Until a few centuries ago people still thought the Earth was between 4,000 and 6,000 years old. It was not until the 1800’s that the idea became fairly widely accepted that sediments laid down in the Earth’s crust provided us with an account of the age of the Earth, and that the Earth was at least millions of years old. Now, of course, we have significant and widely held evidence that the true age of the Earth is 4.6 billion years.

In 1858 the geographer Antonio Snider-Pellegrini made two maps, showing how the American and African continents could have fit together and later separated. It was not until 1912 that the German meteorologist Alfred Wegener proposed that all the Earth’s continents were once joined into a supercontinent called Pangaea.

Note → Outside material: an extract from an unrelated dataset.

{"formula": "ScB5N6", "sg": "Amm2", "case": "lattice parameters set to AlB5N6 values", "xc": "revPBE", "remark": "doubtful", "average electron effective mass [m_e]": 0.68}
{"formula": "FeZn3C4", "sg": "Immm", "case": "at 4 GPa", "xc": "PBEsol", "calculated E_gap [eV]": 0.0}
{"formula": "half-Heusler HfNiSi", "case": "(001) plane strained biaxially by -1.5%", "xc": "PBEsol", "ρ [g cm⁻³]": 9.595, "mean nearest-neighbor separation [Å]": 2.462, "minimum distance from Hf to its nearest neighbors [Å]": 2.462, "distance from Hf to its farthest first-shell neighbor [Å]": 2.462, "relative change in the (001) interplanar spacing [%]": 1.113}
{"formula": "InAlSb2", "sg": "P3m1", "case": "+2% uniaxial strain along [11-20], other dimensions held", "xc": "HSE06", "calculated minimum direct band gap [eV]": 0.777}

It took another forty years before the concept of continental drift was finally widely accepted. We now know quite clearly that the crust of the Earth – containing all the Earth’s continents and ocean floors, floats on the next layer of the Earth, called the mantle.

The Earth’s crust does not exactly float on the mantle the way your ice cube floats in your glass of soda. It’s a much slower process, with crustal plates moving an average of one inch per year. That’s pretty slow in our day-to-day experience. But, what if you had 60 million years to do the job? 60,000,000 years at one inch per year would mean 60,000,000 inches, or 5,000,000 feet. At 5,280 feet per mile, that would equal 947 miles. So, given enough time – sometimes known as “geological time” or “deep time” – you could re-arrange the Earth’s continents.

And what do you think is the power source that’s causing all this shifting? It’s heat, specifically, heat left over from the formation of the Earth 4.6 million years ago. And what are the most dramatic events that we human beings get to witness as a result of the Earth’s constant attempts to release its primordial heat? You probably have guessed: volcanoes and earthquakes.